- Associated Press - Saturday, September 30, 2017

RAPID CITY, S.D. (AP) - Ask anyone who has a workshop and a fine set of tools: Sooner or later someone will ask to borrow something.

James Krause said he had become weary of people asking to borrow tools, so he and his business partners Chance Cunningham and Michael Billars built a business around not only renting tools, but also the space to use them, the Rapid City Journal reported .

Starting with machine shop equipment from their regular business, Black Hills Metal Fabricators, the trio just opened The Shop, a workshop collective where paid members have access to myriad wood and metal shop tools to work on their own projects.

The Shop also offers classes on different topics and techniques, or just the chance to “talk shop” with those of similar interests.

“We’re really trying to make a community space where you can connect with other people and learn stuff,” Krause said. “It’s all part of what’s on our sign: learn, create, connect.”

The Shop opened with a wood shop, machine shop and an electronics room, with more areas of emphasis coming soon, Krause said.

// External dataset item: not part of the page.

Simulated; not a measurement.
{"material": "Pm-3m YPd₃(110) on Pca2₁ HfO₂(110)", "family": "metals on semiconductors and insulators", "design": {"substrate": "HfO2 Pca2_1", "film": "YPd3", "fit": 1}, "method": "One abrupt interface between two stoichiometric slabs in vacuum, at 0 K, with the film strained to the substrate. Indices are on the axes of each space group's standard setting. Each crystal was relaxed beforehand in r²SCAN+rVV10 in VASP. The learned potential PET-MAD ranked its faces and endings, and with D3 chose the arrangement, and but for magnetic metals and some other magnets set the film's thinning and inner displacements and each slab's far face, which DFT holds as they are. r²SCAN+rVV10 in our DFT code (PAW, 480 eV, dipole correction) relaxed up to 6 Å on each side of the interface, and the same atoms of each slab alone, for up to three pairs of endings. The values are those of the pair with the highest work of separation less the cost of its two cuts, which is the potential's less what the bare slabs gain in DFT. Band edges are those of the unstrained bulk crystals in HSE06, plus any spin–orbit shift from r²SCAN in VASP, lined up by the atoms' potentials in each slab's middle, and followed to the interface along any field there.", "check_against_measurements": {"summary": "The barriers were compared with published measurements on 249 pairs, whatever face was measured and with a pair's two barriers related by its measured gap, and were 0.45 eV off for electrons and 0.53 for holes (root mean square), with the largest misses on wide gaps. Their differences between two substrates under one metal beat predicting none, though for electrons only narrowly without the gaps of over 5 eV, but those between two metals on one substrate didn't: they were 0.44 eV off against 0.38, though 70% of those measured at 0.2 eV or more had the right sign. The works were compared with those of 62 pairs, mostly from liquid drops on ceramics or glass and then raised by 28% (the median by which the solid metals' calculated surface energies exceed their liquids' measured surface tensions), and were 0.76 J/m² too high on average, most of all on nitrides, SiC and diamond, and their differences were worse than predicting none (1.04 against 0.54 J/m²). The dipole is unchecked. Where two metals' barriers were calculated to differ by 0.65 eV or more, the measured difference was typically a third of that, so a ranking of metals is the calculation's, and may not hold in real contacts. The 25 electron barriers that were calculated at 0.6 eV or less, with 1.5 eV or more for holes, were 0.5 eV too low on average. About a fifth of the library was added after this comparison: most of its magnets, ordered alloys and semimetals, every crystal of over 24 atoms, and those with Pr, Nd or a noble gas. Eleven electron barriers with those metals, seven of them Cr's, were then 0.77 eV off, or 0.43 without Cr on BN, which was 2.2 eV too low. Three more were stopped unfinished.", "properties": {"electron barrier": {"bar": "missed, with an error in a change of substrate of 0.63 eV, against a bar of 0.40 and 1.31 for predicting no change", "least_change_taken_as_resolved": "0.65 eV"}, "hole barrier": {"bar": "missed, with an error in a change of substrate of 0.80 eV, against a bar of 0.40 and 1.71 for predicting no change", "least_change_taken_as_resolved": "0.8 eV"}}, "failed": {"a barrier's change between two metals on one substrate": "an error of 0.44 eV, against a bar of 0.40 and 0.38 for predicting no change", "work of separation": "an error in a change of 1.04 J/m², against a bar of 0.45 and 0.54 for predicting no change"}}, "known_limit": "Against measurements of liquid metals on crystals with a gap, this method's works of separation did worse than predicting no change. They are those of ideal, clean faces, and can be many times the measured ones, above all on diamond, SiC and nitrides.", "warnings": ["Nothing tests how far the two crystals would react in time, or whether this interface could be grown. Other faces, endings or oxygen contents can give very different values."], "caution": "Some of these results are doubtful; see the notes after them.", "substrate": {"formula": "HfO2", "space_group": "Pca2_1", "lattice_lengths_A": [5.223, 5.015, 5.037], "face": "(110)", "cells_in_the_ending": 1, "outer_planes_before_relaxing": "HfO₃, Hf at 0.4 Å, O at 0.9 Å, O at 1.3 Å", "on_the_relaxed_bare_face": "each element's outermost atom lies at a depth of 0.0 Å for O and 0.4 Å for Hf", "hse06_gap_eV": 6.04, "r2scan_rvv10_gap_without_spin_orbit_coupling_eV": 4.95, "spin_orbit_coupling_included": true, "bare_ionisation_energy_eV": 7.11, "bare_electron_affinity_eV": 1.07}, "film": {"formula": "YPd3", "space_group": "Pm-3m", "lattice_lengths_A": [4.083, 4.083, 4.083], "face": "(110)", "cells_in_the_ending": 1, "outer_planes_before_relaxing": "YPd, Pd₂ at 1.4 Å, YPd at 2.9 Å", "on_the_relaxed_bare_face": "each element's outermost atom lies at a depth of 0.0 Å for Y and 0.0 Å for Pd", "note": "The lattice lengths are the unstrained crystal's, and the bare levels the strained film's.", "bare_work_function_eV": 3.34}, "fit": "3 cells of YPd₃(110) on 2 of HfO₂(110), with [1-11] along [1-10], in 72.9 Å² and 168 atoms; the film is strained by +2.4% and +0.7% in the plane and −1.0% along its normal", "values": {"electron_barrier_eV": 1.93, "hole_barrier_eV": 4.12, "work_of_separation_J_per_m2": 1.71, "shortest_distance_across_A": 2.2, "interface_dipole_eV": 0.35}, "standard_errors": {"work_of_separation_J_per_m2": 0.02, "electron_barrier_eV": 0.27, "hole_barrier_eV": 0.27, "interface_dipole_eV": 0.29, "shortest_distance_across_A": 0.03}, "definitions": {"electron_barrier_eV": "The substrate's conduction edge less the Fermi level.", "hole_barrier_eV": "The Fermi level less the substrate's valence edge.", "work_of_separation_J_per_m2": "The energy to part the interface into two relaxed slabs, with the film still strained.", "shortest_distance_across_A": "The shortest distance between an atom of the substrate and one of the film.", "interface_dipole_eV": "How far joining raises the film's levels against the substrate's, from where a common vacuum level puts them.", "standard_errors": "Rough allowances for tied endings, a field in a slab, charge in r²SCAN's bands or a semimetal's gap on the k-mesh. They aren't statistical, and leave out the method's own error."}, "search": ["the learned potential PET-MAD, with D3's dispersion, relaxed 128 placings of 6 pairs of endings, and has a work of separation of 1.89 J/m² for this one", "HfO₂ ends, before relaxing and in one cell of its face, in HfO₃, Hf at 0.4 Å, O at 0.9 Å, O at 1.3 Å", "YPd₃ ends, before relaxing and in one cell of its face, in YPd, Pd₂ at 1.4 Å, YPd at 2.9 Å"], "other_endings": ["in the same DFT with YPd₃ ending in Pd₂, YPd at 1.4 Å, Pd₂ at 2.9 Å, which ranks 0.02 J/m² behind: electron barrier 2.46 eV, hole barrier 3.58 eV, dipole +0.94 eV and work of separation 1.69 J/m², with a bare work function of 4.47 eV for YPd₃ and Pd–O nearest across (its joined cell's furthest atom, of Y, moved 0.70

The Shop falls into the category of what is known as a “makerspace,” a concept offering would-be crafters access to otherwise pricey tools and a rentable work space to use them.

Krause is joined by Cunningham and Billars as investors in The Shop, located at 2380 Deadwood Ave., Unit B in the Summit Industrial Park.

Krause, Cunningham and Billars began talking about a collective for those who not only need access to tools and workspace, but also instruction in how to use them safely.

“I made a phone call to a buddy in Minneapolis and he said, ‘Oh, you mean like a makerspace?’” Krause said.

Krause had no idea what a makerspace was, but a Google search revealed the answer. A makerspace was exactly what they wanted to open, he said.

“It just kind of took off from there,” Cunningham said.

They rented adjacent space earlier this summer for the wood shop and electronics room next to their existing fabrication shop in the Summit Industrial Park on Deadwood Avenue.

The wood shop includes a variety of power tools, including a planer, drill press, several types of appliance-level saws and sanders router tables, a lathe and various hand tools.

The machine shop includes several types of welding equipment and saws, a CNC plasma cutter and bending brakes.

An electronics room features a 3-D scanner and printers, an etcher for circuit boards and a soldering station.

The Shop sells monthly session memberships, ranging from $39 student memberships that may be used once a week, to a $300 professional membership allowing the user to schedule daily sessions.

A punch-card membership is available for those with varying schedules “like me,” Krause said.

The sessions are based on dividing days into morning and afternoon segments, to keep the shop busy throughout the week.

We want to make it so everybody can use the equipment that’s available, so we don’t have people lined up,” he said.

Hours are 8 a.m. to 8 p.m. Monday through Saturday. They’re looking at opening for six hours on Sunday, but haven’t set specific hours.

Their first classes, scheduled through the Career Learning Center, have proven to be popular. Registration for a welding class opened on Sept. 1 and all six available openings were reserved within four days.

“That’s a pretty good sign,” Cunningham said. “We want to keep the classes small, more hands-on.”